The access to data in cloud storage is probably most valuable when it occurs following a disaster.  Cloud storage provides the ultimate flexibility in recovery by being location-independent.  Backup or snapshot data stored in the cloud can be accessed from almost any location with an Internet connection to the cloud storage service provider.  Again, cloud-integrated storage has some important advantages that further increase the value of cloud storage by requiring only a small subset of the data to be downloaded before application systems can resume production work. This is much faster than downloading multiple virtual tapes and then restoring data to application servers.

I could go on – and I will in future blog posts. This one is long enough already. There are numerous ways that cloud storage is worth more than it’s raw capacity.  Some of this worth comes from its role in disaster recovery but a lot of it comes from how it is used as part of an integrated storage stack that incorporates primary, backup, archive and cloud storage.

Speed excites, but how about cool, tight storage?

In 2011, Fusion-io disrupted the enterprise storage industry with their high-performance PCIe flash memory cards. EMC responded this week announcing its own VFCache product.  Suddenly there is a hotly contested race and  it’s up to the rest of the industry to respond.
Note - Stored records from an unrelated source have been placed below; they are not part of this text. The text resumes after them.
indium phosphide, Se-for-P substitution, [defect] = 1×10²⁰ cm⁻³, q = +1, ignoring scattering from mobile carriers; PBEsol (partly with r2SCAN force constants) + T-matrix and Boltzmann transport (remark: the same calculation in r2SCAN missed its lab check on dopants that give free carriers); LTC at 300 K with the defect modelled solely by its mass difference ΔM: 38.0 W/mK
C (Fd-3m), under a constant hydrostatic pressure of 4 GPa, in tension along [100], other stresses relaxed, stress and strain counted from the hydrostatic state; DFT (r2SCAN); true tensile stress at 15% strain: 140.4 GPa; true tensile stress at 17.5% strain: 157.5 GPa; true tensile stress at 20% strain: 172.2 GPa; true tensile stress at 22.5% strain: 185.2 GPa; true tensile stress at 25% strain: 196.3 GPa; true tensile stress at 27.5% strain: 205.3 GPa
amorphous SiO2 with 4.1 OH per nm², carrying the product of O-H* + Mo(cht)(CO)3 → O-Mo(CO)3(cht·H)*, H2 adsorbed, 1.45 nm² supercell; r2SCAN+rVV10 (remark: not checked against measurements; one patch of a glass that a learned potential made; the slab has a lower form); adsorption energy of the intact molecule, negative when bound: -0.15 eV
amorphous InGaZnO4 generated with a cooling rate of 270 K/ps, In atom (neighbours O at 2.09, 2.11, 2.13, 2.15 and 2.25 Å; nearest metal Ga at 2.97 Å; 2.03 Å from the defect) at an O vacancy (charge +1; the missing O was bonded to 2 In and 1 Ga; nearest metals Ga at 1.8 Å, In at 2.0 Å, In at 2.5 Å, Ga at 3.5 Å and In at 3.5 Å); DFT (r2SCAN) (remark: a learned potential made the glass; this form is never the stable one in HSE06); N_s↑ − N_s↓ in the atom's PAW sphere: 0.013 electrons; p-projected spin density integrated over the atomic PAW sphere: 0.017 electrons; d component of the site-projected spin magnetisation (PAW sphere): 0.007 electrons
Al+Nb co-substituted HfO2 with the tetragonal P42/nmc structure (cation-site fractions: 3.12% Al, 3.12% Nb), no applied stress, one SQS realization with cell contents Hf30AlNbO64; DFT-LDA (remark: not checked against measurements); computed energy band gap (counting any defect levels): 3.32 eV
Ge (Fd-3m), interstitial Au at the coherent twin boundary on (111), charge +1; r2SCAN (VASP); Q_Bader(Au), lowest-energy fault site: -0.4 e; d_min(Au–Ge) at the minimum-energy site in the fault: 2.533 Å; Bader charge of Au far from the fault: -0.4 e; minimum Au–Ge distance far from the fault plane: 2.547 Å
hexagonal La2O3 (P-3m1), interstitial Ar; DFT (r2SCAN) (remark: the guest may have taken a host atom's site); Bader charge on Ar for defect charge state q = +2: -0.05 e
aluminum (Fm-3m, cubic), relaxed [100] tensile loading at a fixed hydrostatic pressure of 8 GPa, with the pressurized crystal as the stress and strain reference; DFT (r2SCAN) (remark: past the first instability in r2SCAN); length of the most stretched Al–Al bond at 17.5% tensile strain: 2.958 Å; length of the most stretched Al–Al bond at 20% tensile strain: 2.992 Å; length of the most stretched Al–Al bond at 22.5% tensile strain: 3.028 Å; length of the most stretched Al–Al bond at 25% tensile strain: 3.064 Å; length of the most stretched Al–Al bond at 27.5% tensile strain: 3.100 Å; length of the most stretched Al–Al bond at 30% tensile strain: 3.137 Å
amorphous Al2O3 with 7.2×10¹⁴ OH/cm², reaction O-H* + MoCp2H2 → O-MoH2(C5H5)* + CpH (MoCp2H2 = bis(cyclopentadienyl)dihydridomolybdenum) at a full inhibitor layer of (dimethylamino)trimethylsilane (bound by SiMe3(NMe2) + H* → SiC3H9* + C2H7N; 2.7 per nm²), 1.11 nm² supercell, gas pressure 10 Pa; transition-state theory on rev-vdW-DF2//r2SCAN+rVV10 (remark: not checked against measurements; from a constrained structure, not a true saddle; one patch of a glass that a learned potential made; the slab has a lower form; with estimated vibrations); decadic logarithm of the rate coefficient in s⁻¹ for reaction out of the adsorbed state at 250 °C: -30.1
clean Si(100) (p(2×2), buckled dimers), one impact of a neutral 75 eV Ar atom, at normal incidence, aiming point 0.1 Å from the highest Si atom, line of incidence 0.10 Å from surface Si and 1.82 Å from Si at a depth of 1.4 Å, substrate at 0 K, when the force on the projectile peaks; r2SCAN molecular dynamics (remark: one trajectory, not a mean); F_net on the projectile: 123.4 eV/Å; r_NN(projectile–Si): 1.25 Å; projectile depth below the topmost host atom (negative if above): -0.96 Å; projectile KE: 21.25 eV
gaseous CuF(NH2), name: amidofluorocopper; PBE0-D3(BJ)//ωB97X-D3(BJ) (remark: not checked against measurements; the double hybrid and the other functionals disagree); vertical electron affinity: 2.02 eV; EA_ad: 2.17 eV; vertical detachment energy of the anion: 2.62 eV
am-Ga2O3, O atom (bonded to 3 Ga; 3.83 Å from the defect) at an O vacancy holding one H (charge +1; as H on metal; the missing O was bonded to 3 Ga; nearest metals Ga at 1.7 Å, Ga at 2.0 Å, Ga at 2.0 Å, Ga at 2.9 Å and Ga at 3.1 Å); DFT (r2SCAN) (remark: not checked against measurements; a learned potential made the glass; without the cell's charged background, about 0.2 eV higher per unit of positive charge; with the core hole its sign may differ); initial-state oxygen 1s core-electron binding energy minus its mean value in the film without defects: -0.45 eV; defect-induced initial-state shift in the O 1s binding energy of the same atom: -0.01 eV
HBr on chlorinated rutile TiO2(110) (2.6 terminal Cl and 2.6 bridging Cl per nm²), coverage 0.87 per nm², reacted: split into Br (on Ti) and H (on O), 1 Br-H bond opened; rev-vdW-DF2//r2SCAN+rVV10 (remark: not checked against measurements; depends on the slab's thickness; other products may be lower); ΔE_ads, reactive, from the gas phase (exothermic < 0): -0.98 eV
a-SiC:H (42 at.% H, Si40C44H60), reaction Si-CH3 + NH3 → Si-NH2 + CH4 of one molecule with one Si-CH3 bond, single typical site, bond length 1.89 Å, first shell of target Si: 4 C, of leaving C: 3 H and 1 Si, angles to the bond at C: 111°, 111°, 112°; r2SCAN+rVV10 (remark: barely checked against measurements; the glass is a bond-switching model; probably about 0.2 eV too low, to judge by coupled cluster on molecules); transition-state energy relative to the gas-phase molecule and pristine glass: 2.86 eV; reaction barrier measured from the molecule's most stable state beside the bond: 2.44 eV
tetragonal MoSi2(112) slab with one atom of its terminating Si plane replaced by Ni, optimized geometry has Ni off its nominal site; rev-vdW-DF2 (remark: this method missed its lab check on pure metals); substitutional formation energy referenced to ferromagnetic solid Ni and to solid Si: 0.77 eV; segregation energy relative to the equivalent site 4.4 Å below the surface (negative if this site is favored): -0.94 eV
isolated Mo adatom on Cu(100) whose top layer contains Ta at a fraction of 1/4; r2SCAN+rVV10 (remark: this method missed its lab check on metal adatoms; a lower site may have been missed; the added element's arrangement is assumed; one such structure, met by chance); atomic adsorption energy with respect to the isolated atom, once incorporated into or reconstructing the surface: -5.742 eV
gaseous CF3CO, name: trifluoroacetyl radical; ωB97M-V without VV10//ωB97X-D3(BJ); dipole moment μ: 0.38 D
the gas-phase reaction SiF3CH3 → CH3F + SiF2; optB88-vdW//PBE0-D3(BJ) (remark: the same calculation in ωB97M-V missed its lab check on main-group barriers); enthalpy of activation at 298 K for a single step: 450.5 kJ mol⁻¹
CuCl(110) surface, ligand transfer Cl* + H(Me2amd) → Me2amd* + HCl (Me2amd = N,N'-dimethylacetamidinate), which hands Me2amd to a top Cu atom (originally bonded to 3 Cl), 1.60 nm² surface cell; transition-state theory on HSE06-D3(BJ)//r2SCAN+rVV10 (remark: r2SCAN+rVV10 missed its lab check on barriers; a higher saddle may lie on the way; the products lie above the transition state; the whole slab distorted, so it may not be the real surface); log10 of the surface reaction rate constant in s⁻¹ at 150 °C, from the adsorbed state: -8.4; log10 of the surface reaction rate constant in s⁻¹ at 250 °C, from the adsorbed state: -4.5; log10 of the surface reaction rate constant in s⁻¹ at 350 °C, from the adsorbed state: -1.8
peroxide O-O dimer (self-trapped holes, defect charge +2) in amorphous Ga-Zn-O (1:2 Ga:Zn), within a few Å of an O site at the valence band maximum, originally coordinated to three Zn atoms at 1.86, 1.87 and 1.87 Å, Fermi level at the CBM, referenced to the defect-free film; hybrid DFT (HSE06) (remark: a learned potential made the glass; not checked against measurements, and a related check on crystals missed; one site in one model); E^f (q = +2): 4.90 eV
gas-phase DEA reaction TaBr2 + e⁻ → TaBr + Br⁻; ωB97M-V//ωB97X-D3(BJ) (remark: not checked against measurements; includes a large, rough spin-orbit shift; a ground state's spin is unsure); thermochemical onset at 0 K: 0.97 eV
hydroxylated monoclinic ZrO2(-111), with 4.5 bridging OH per nm², reaction O-H* + Si(nPr)(OMe)3 → O-Si(nPr)(OMe)2* + MeOH (Si(nPr)(OMe)3 = trimethoxy(propyl)silane), 1.33 nm² cell, gas at 10 Pa; transition-state theory on ωB97M-V//r2SCAN+rVV10 (remark: r2SCAN+rVV10 missed its lab check on sticking probabilities; includes a rearrangement of the surface); log₁₀ of the net reaction rate per surface site (s⁻¹) at 150 °C, side reactions ignored: 4.3; log₁₀ of the net reaction rate per surface site (s⁻¹) at 250 °C, side reactions ignored: 4.3; log₁₀ of the net reaction rate per surface site (s⁻¹) at 350 °C, side reactions ignored: 4.2; log₁₀ of the net reaction rate per surface site (s⁻¹) at 450 °C, side reactions ignored: 4.2
phosphosilicate glass with one P to eight Si (modelled as Si32P4O74), reaction Si-O + H2O → Si-OH + H-O of one molecule with one Si-O bond, at one 1.65 Å bond picked for a low product, with the attacked Si bonded to 4 O, and the leaving O to 1 P and 1 Si at an angle of 130° to the bond, at the transition state; r2SCAN+rVV10 (remark: the glass is a bond-switching model); Si–O distance for the scissile bond (attacked to departing atom): 2.37 Å; distance between the attacked Si and the O of the molecule: 1.70 Å; distance of the transferred hydrogen atom from the molecule's oxygen atom: 0.99 Å; internuclear distance r from the migrating H to the leaving-group O: 1.69 Å
SiCH3/CoSi2(110) with mixed Co/Si termination; rev-vdW-DF2; total net Bader charge summed over the adsorbate atoms: 0.21 e; Δφ on adsorption at 1.21 nm² per adsorbate: -0.41 eV; upper end of the adsorbate's harmonic vibrational spectrum: 3026 cm^-1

I love going fast on bikes and skis, but fast is a relative thing. There are always people who will go a lot faster than me, but I don’t need to keep up with them to be happy. The same is true for driving – I drive a 4-cylinder Ford Fusion because I love Sync and I don’t care if it’s not fast.

Cold will be hot

The “good enough for me” principle works for storage too. Most companies have a lot of data that doesn’t need high performance I/O. Server flash products address the hottest data a company has, but what about all the “cool” or “cold” data that is infrequently or never accessed? It typically occupies storage systems that were built to compete based on performance. Even the lowest-performing tiers of most enterprise storage systems significantly over-serve customers by providing service levels far beyond what is needed.  At some point another industry disruption will occur as new products emerge that significantly reduce the cost of storing cool data.

A difficult problem for storage administrators is that there is no way to separate cool data that will be accessed again in the future from cold data that will never be accessed again. One approach is to archive cool data to tape, but the delays and difficulties in locating and restoring cool data when it reheats are not all that comforting. Another approach is to send cool data to an online cloud storage tier provided by enterprise vendors such as Microsoft, Amazon, Rackspace, AT&T, and HP. Cool data in the cloud that reheats is transparently moved back to a local, warmer tier until it cools off again. Data stored in a cloud tier does not require the power, cooling and footprint overhead of data stored in the corporate data center storage and it also reduces the cost and impact of storage system end-of-life events.

"Tight" storage looks good

But cloud storage tiers are not the whole answer. Customers will want to ensure that cool/cold data doesn’t consume any unnecessary storage capacity.  Cloud storage products that incorporate the various forms of data reduction technologies such as thin provisioning, deduplication and compression will provide the “tightest” fit for this data by running at capacity utilizations that are unheard of with primary enterprise storage today. In addition to saving customers on storage costs, these products will also increase the return on investment by saving customers on bandwidth and transaction costs that some cloud service providers charge.  Keeping a tight grip on storage expenses will become synonymous with using the tightest, most efficient cloud-integrated storage systems.